Tree on Putting Green Now removed - 04/08

Tree on Putting Green Now removed - 04/08

Liquid Amber Tree

In recent months we have been monitoring the decline in the large and very beautiful Liquid Amber tree adjacent to the putting green. The decline started last year and has got steadily worse resulting in a large proportion of the tree dying back.

Splintering of the bark and cracking of the main stem has now deemed this tree dangerous, and the decision has been made to remove for safety reasons. This removal is planned to start in the first week of August and all works will be carried out by the greenstaff.

Divot Bags Update - David Dickinson 05/07

The use of divot bags is in operation again. Because we have lost a good number of these bags in past years and are often found all over the course, we have decided to adopt a slightly different approach. Each playing member will now be given a bag which they keep (a bag for life!). Seed and soil mixture will be found in boxes at various places on the course. Please fill your bag and repair divot holes either on the fairway or on tees. It is our plan to target certain holes in the first instance. This week it is the 4th and the 17th. Bags can be found under the notice board to the left of the path leading to the 1st tee. Obviously using divot bags is not compulsory but it really will help to maintain the appearance of our fairways. Thank you for your support.

Course Update - Graham Careford 21/04

21/04 - Spring rains have failed to materialise and since my last report only 0.3 mm has fallen, more alarmingly a mere 0.8 of rain since March 25th. This dry spell has meant the need to start up our very fragile irrigation system with daily watering needed on greens and tees. I am glad to report no major problems although many leaks are visible.

On the subject on irrigation, phase one of the irrigation project is now complete with the installation of the new water tank and pump house. The new tank is much larger than our last one and catches the eye because it’s so new, but we are planning carry out planting to disguise it from view. Spring cutting programmes across the entire course are in full flow and although growth is slow definition is very good.

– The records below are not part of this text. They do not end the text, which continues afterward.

Surrogate-model predictions

At the ML-predicted r2SCAN level, Zn_Si bound to a nearest-neighbour Si vacancy in TiSi2 (Fddd) (C54) shows a migration barrier of 1.02 eV.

Estimates for ideal, clean interfaces

At the ML-r²SCAN+rVV10 level, a TaTe4(110)/V3S(100) stack shows a work of separation of 2.1 J/m².

According to ML-r²SCAN+rVV10, a Ta3AlC2(0001)/LaRh2(111) stack has a work of separation of 3.5 J/m².

According to ML-r²SCAN+rVV10, Fm-3m Fe3Si(110) on P21/m TaS3(10-2) has a work of separation of 1.5 J/m².

According to ML-r²SCAN+rVV10, the Sb(0001)–Co-terminated CoSi(111) (FeSi structure) interface (remark: this method has passed no lab check, and failed one on pairs that react) has a work of separation of 1 J/m².

According to ML-r²SCAN+rVV10, a TiGe2(010)/cubic La(100) stack has a work of separation of 2.5 J/m².

At the ML-r²SCAN+rVV10 level, a TiN(100)/LiTl(110) stack shows a work of separation of 1 J/m².

At the ML-r²SCAN+rVV10 level, Pm-3m ScPd3(111) on P-6m2 WN(10-10) shows a work of separation of 2.2 J/m².

According to ML-r²SCAN+rVV10, an AlSb(111)B/B(10-11) stack has a work of separation of 2 J/m².

According to ML-r²SCAN+rVV10, Cmcm YGe3(001) on Fm-3m YP(100) has a work of separation of 1 J/m².

According to ML-r²SCAN+rVV10, a LaSe(100)/OsAl2(001) stack (remark: this method failed a lab check: work of separation) has a work of separation of 1.7 J/m².

At the ML-r²SCAN+rVV10 level, the Al(111)–Si-terminated CoSi(111) (FeSi structure) interface (remark: this method has passed no lab check, and failed one on pairs that react) shows a work of separation of 3.1 J/m².

At the ML-r²SCAN+rVV10 level, a CaTiO3(010)/rhombohedral LaAlO3(01-12) stack shows a work of separation of 2.2 J/m².

At the ML-r²SCAN+rVV10 level, Fm-3m Co2MnSn(111) on P3221 SiO2(10-10) (remark: this method failed a lab check: work of separation) shows a work of separation of 2.7 J/m².

According to ML-r²SCAN+rVV10, a CoSi2(111)/RbLuO2(10-14) stack (remark: this method failed a lab check: work of separation) has a work of separation of 1.1 J/m².

According to ML-r²SCAN+rVV10, P63/mmc Ta2AlC(0001) on P-62m Pd2Si(0001) has a work of separation of 4.3 J/m².

At the ML-r²SCAN+rVV10 level, P63/mmc Tm(0001) on I4/mcm W5Si3(101) shows a work of separation of 3.8 J/m².

According to ML-r²SCAN+rVV10, a Nb2GaC(0001)/NbGa3(101) stack has a work of separation of 4.1 J/m².

According to ML-r²SCAN+rVV10, Pm-3m SrZrO3(100) on I4/mmm Ba3In2O6(001) has a work of separation of 2.6 J/m².

According to ML-r²SCAN+rVV10, a PtSi(011)/Fe(110) stack has a work of separation of 3.4 J/m².

At the ML-r²SCAN+rVV10 level, a MgB2(10-11)/InAs(111)A stack (remark: this method failed a lab check: work of separation) shows a work of separation of 1 J/m².

According to ML-r²SCAN+rVV10, a ThN(100)/Nb5B6(010) stack has a work of separation of 2.5 J/m².

According to ML-r²SCAN+rVV10, P-3m1 ZrS2(0001) on P42/m La2Pd2O5(100) has a work of separation of 0.4 J/m².

According to ML-r²SCAN+rVV10, a NbIr3(111)/MoC(10-10) stack has a work of separation of 5.2 J/m².

At the ML-r²SCAN+rVV10 level, Fm-3m Rh(111) on I-42d AgAlTe2(103) (remark: this method failed a lab check: work of separation) shows a work of separation of 2.4 J/m².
Rough figures, taken from calculations and perturbed at random

We ran approximate HSE06 hybrid DFT on the (Sr_Hf + Sr_Hf) complex in m-hafnia (remark: the host may rearrange around Sr_Hf–Sr_Hf(-2); the host may rearrange around Sr_Hf(0)) and found that its binding energy Eb ((Sr_Hf–Sr_Hf)′′ from Sr_Hf′′ + Sr_Hf×, positive if bound) is 0.87 eV.

When S on C's site next to Sc on Si's site in 4H-SiC in P63mc is calculated with approximate HSE06 hybrid DFT, the binding energy Eb (neutral defects, positive if bound) is 3.2 eV.

When the (Li_Ga + Zn_Ga) complex in wurtzite gallium nitride is calculated with approximate HSE06 hybrid DFT, the binding energy Eb ((Li_Ga–Zn_Ga)′ from Li_Ga× + Zn_Ga′, positive if bound) is 0.45 eV.

We ran approximate HSE06 hybrid DFT on Zr on Ga's site next to interstitial H in beta-Ga2O3 in C2/m and found that its binding energy Eb (Fermi level in the middle of the gap, positive if bound) is -0.48 eV.

We ran approximate HSE06 hybrid DFT on Li on Al's site next to a vacancy of N in wurtzite AlN in P63mc and found that its E_CBM - E(-/2-) is 0.42 eV.

We ran approximate HSE06 hybrid DFT on Hf on Zr's site next to Ti on Zr's site in monoclinic ZrO2 in P21/c and found that its E(+/0) - E_VBM is 0.4 eV.

When Cl on O's site next to N on O's site in α-Al2O3 in R-3c is calculated with approximate HSE06 hybrid DFT (remark: the host may rearrange around Cl_O–N_O(-2); at or just beyond a band edge in HSE06), the E(0/2-) - E_VBM is 8.13 eV.

We ran approximate HSE06 hybrid DFT on the (F_O + La_Hf) complex in ordered Hf₀.₅Zr₀.₅O₂ in Pc (ordered alloy) and found that its binding energy Eb (Fermi level at the conduction band minimum, positive if bound) is 0.5 eV.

Estimates for ideal, clean interfaces

Calculations on Ca2Ge(001) (Pnma) covered by Mo3Ge(100) (Pm-3n) with estimated r2SCAN+rVV10 (remark: this method failed a lab check: work of separation) yield a work of separation W_sep of 2.2 J/m^2.
With estimated r2SCAN+rVV10, we obtain for P63/mmc Dy(10-11) on Fm-3m LaH2(111) a work of separation W_sep of 1.6 J/m^2.
With estimated r2SCAN+rVV10, we obtain for R-3m RbTbSe2(11-20) on P-3m1 SrMg2Sb2(0001) a work of separation W_sep of 0.7 J/m^2.
Calculations on NdSe2(100) (P21/c) covered by ZnGa2O4(100) (Fd-3m) with estimated r2SCAN+rVV10 yield a work of separation W_sep of 1.6 J/m^2.
Calculations on CdSiAs2(110) (I-42d) covered by ThP(100) (Fm-3m) with estimated r2SCAN+rVV10 (remark: this method failed a lab check: work of separation) yield a work of separation W_sep of 1.2 J/m^2.
Calculations on Pt(100) (Fm-3m) covered by ZrRh3(100) (Pm-3m) with estimated r2SCAN+rVV10 yield a work of separation W_sep of 6 J/m^2.
With estimated r2SCAN+rVV10, we obtain for HfW2(100) (Fd-3m) covered by ScSb(100) (Fm-3m) a work of separation W_sep of 2.6 J/m^2.
Calculations on KAlF4(001) (P4/mbm) covered by In(110) (I4/mmm) with estimated r2SCAN+rVV10 (remark: this method failed a lab check: work of separation) yield a work of separation W_sep of 0.2 J/m^2.
With estimated r2SCAN+rVV10, we obtain for BaTiF6(10-10) (R-3m) covered by Pb(100) (Fm-3m) (remark: this method failed a lab check: work of separation) a work of separation W_sep of 0.2 J/m^2.
With estimated r2SCAN+rVV10, we obtain for LaSe(100) (Fm-3m) covered by ScNi2(111) (Fd-3m) a work of separation W_sep of 2.2 J/m^2.
With estimated r2SCAN+rVV10, we obtain for Li2Te(110) (Fm-3m) covered by Al(100) (Fm-3m) (remark: this method failed a lab check: work of separation) a work of separation W_sep of 0.4 J/m^2.
Calculations on Nb(110) (Im-3m) covered by V8N(100) (P42/mnm) with estimated r2SCAN+rVV10 yield a work of separation W_sep of 4.9 J/m^2.
With estimated r2SCAN+rVV10, we obtain for TiW(100) (Fd-3m) [bcc (100)] covered by MgAg(100) (Pm-3m) a work of separation W_sep of 3.3 J/m^2.
Calculations on Pr2O3(0001) (P-3m1) covered by Y2Si2O7(110) (C2/m) with estimated r2SCAN+rVV10 yield a work of separation W_sep of 1.7 J/m^2.
Calculations on RbTmS2(10-14) (R-3m) covered by MoO2(101) (P42/mnm) with estimated r2SCAN+rVV10 (remark: this method failed a lab check: work of separation) yield a work of separation W_sep of 1 J/m^2.
With estimated r2SCAN+rVV10, we obtain for PdF4(100) (Fdd2) covered by Nb(110) (Im-3m) (remark: this method failed a lab check: work of separation) a work of separation W_sep of 7.1 J/m^2.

Approximate values: calculated results with some random noise added.

Q: What is the approximate DFT-HSE06 metastable transition level ε(5+/6+) measured down from the CBM for C on O's site next to Zr on Hf's site in monoclinic HfO2 (P21/c) (remark: C_O–Zr_Hf(+6) has rearranged away from the named sites; C_O–Zr_Hf(+6) may not be converged)? A: about 3.09 eV.
With approximate DFT-HSE06, the metastable transition level ε(1+/2+) measured down from the CBM for S on O's site next to interstitial F in alpha-quartz SiO2 (P3221) is 7.70 eV.
For Mg on Ti's site next to Y on Ti's site in anatase TiO2 (I41/amd), we find the approximate DFT-HSE06 metastable transition level ε(3-/2-) measured down from the CBM to be 2.48 eV.
Based on approximate DFT-HSE06, the metastable transition level ε(2+/3+) measured down from the CBM for the Sr–Al complex (Sr(Hf)–Al(Hf)) in HfO₂ (No. 29) (remark: the host may rearrange around Al_Hf–Sr_Hf(+3)) is estimated at about 5.2 eV.
The approximate DFT-HSE06 data give the metastable transition level ε(0/1+) measured down from the CBM for C on N's site next to Ca on Al's site in wurtzite AlN (P63mc) as about 4.86 eV.
In the case of F on O's site next to Sr on Hf's site in HfZrO4 (Pc, an ordered alloy), the metastable transition level ε(3-/2-) measured down from the CBM from approximate DFT-HSE06 is 0.17 eV.
Modelling the H–Y complex (Hᵢ–Y(Ca)) in fluorite CaF₂ (remark: Y_Ca–H_i(+2) is lower with its parts further apart) with approximate DFT-HSE06, one finds that the metastable transition level ε(1+/2+) measured down from the CBM is 3.89 eV.
Turning to the N–Mg complex (N(O)–Mg(Ga)) in beta-Ga₂O₃ (remark: Mg_Ga–N_O(+1) is lower with its parts further apart; Mg_Ga–N_O(+1) has rearranged away from the named sites; the host may rearrange around Mg_Ga–N_O(+1)), the approximate DFT-HSE06 metastable transition level ε(1+/2+) measured down from the CBM amounts to about 2.56 eV.
The predicted metastable transition level ε(3+/4+) measured down from the CBM for the Sr–C complex (Sr(Hf)–C(O)) in HfO₂ (No. 29) (remark: C_O–Sr_Hf(+4) has rearranged away from the named sites; C_O–Sr_Hf(+4) may not be converged), using approximate DFT-HSE06, is about 2.47 eV.
What does approximate DFT-HSE06 give for the metastable transition level ε(0/1+) measured down from the CBM of the La–Al complex (La(Sr)–Al(Ti)) in tetragonal SrTiO₃ (remark: sensitive to the host's soft mode; the perfect host can distort, which the reference lacks)? 2.80 eV.
The approximate DFT-HSE06 value of the metastable transition level ε(1-/0) measured down from the CBM for the O–B complex (O(N)–B(Si)) in β-Si₃N₄ is about 0.06 eV.
Checked the approximate DFT-HSE06 metastable transition level ε(0/1+) measured down from the CBM for Ga on Al's site next to Hf on Al's site in alpha-Al2O3 (R-3c) and got about 1.49 eV.
For reference, the approximate DFT-HSE06 metastable transition level ε(1+/2+) measured down from the CBM for the H–F complex (Hᵢ–F(O)) in HfO₂ (No. 29) is about 0.78 eV.
The short answer is that the approximate DFT-HSE06 metastable transition level ε(2-/1-) measured down from the CBM for the Mg–Ga complex (Mg(Zr)–Ga(Zr)) in monoclinic ZrO₂ (remark: the host may rearrange around Ga_Zr–Mg_Zr(-1)) is about 3.05 eV.
For the P–N complex (P(In)–N(P)) in cubic InP (No. 216), the metastable transition level ε(1+/2+) measured down from the CBM expected from approximate DFT-HSE06 is about 0.6 eV.
Surrogate-model predictions

At the ML-HSE level, W migration by the interstitial mechanism in Si (Fd-3m) (diamond-cubic, charge +1) shows a migration barrier of 1.88 eV.

According to estimated r²SCAN, P_{i} migration in gallium mononitride (1+ charge state) has a migration barrier of 1.2 eV.

At the ML-predicted HSE level, the C–vacancy pair moving on the Ge sublattice in germanium (2+ charge state) shows a migration barrier of 2.11 eV.

At the estimated r²SCAN level, N_{i} migration in bixbyite scandium sesquioxide (Ia-3) (1- charge state) shows a migration barrier of 1.54 eV.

Greens have recovered well from the renovations and are currently being cut at 3mm, this will be lowered to 2.5mm in the coming weeks. Stimpmeter reading on greens is 8.3 Tees will be overseeded, divoted and dressed next week, this work will help surfaces recover from winter play. We are putting more work on bunker maintenance, work has consisted on redefining the edges extra raking and destoning. I do encourage members when raking their footmarks to push the sand forward not backwards, this will stop sand being raked away from the middle of the bunker and stop sand building up on the edges. I also encourage members to inform me or my team of anything they see that needs to be addressed so we can resolve the problem swiftly.

07/04 - Spring renovations to the greens have now been completed, thank you for your patience whilst this work was carried out. First the greens were verti-drained, then 30 tons of sand was applied and brushed daily to fill the holes.

A granular fertiliser has now been applied to kick start growth and to help repair scarring and from last year’s Anthracnose outbreak. This will affect green speed for a short time, but regular mowing should prevent the greens becoming too slow. Greens are currently being cut at a height of 4mm, this will be lowered during April until we reach our summer cutting height of 2.5mm. The height of cut varies across the course and is constantly monitored to keep up with growth patterns. Currently we are cutting at the following heights.
Greens: 4mm Daily. Tees/Approaches: 11mm Twice weekly. Fairways 15mm: Twice weekly. Semi rough 25mm: Weekly. Rough 45mm: Weekly.

Work to repair bare areas particularly near greens is ongoing, consisting of verti-draining to break up compaction, followed by seed and soil. Unfortunately, very little rain has fallen recently, and practically none in the last fortnight. Therefore germination has been slow and we are about to crank up our ancient irrigation system to at last get some water onto the greens and surrounds. The bottom line is that we need the rain!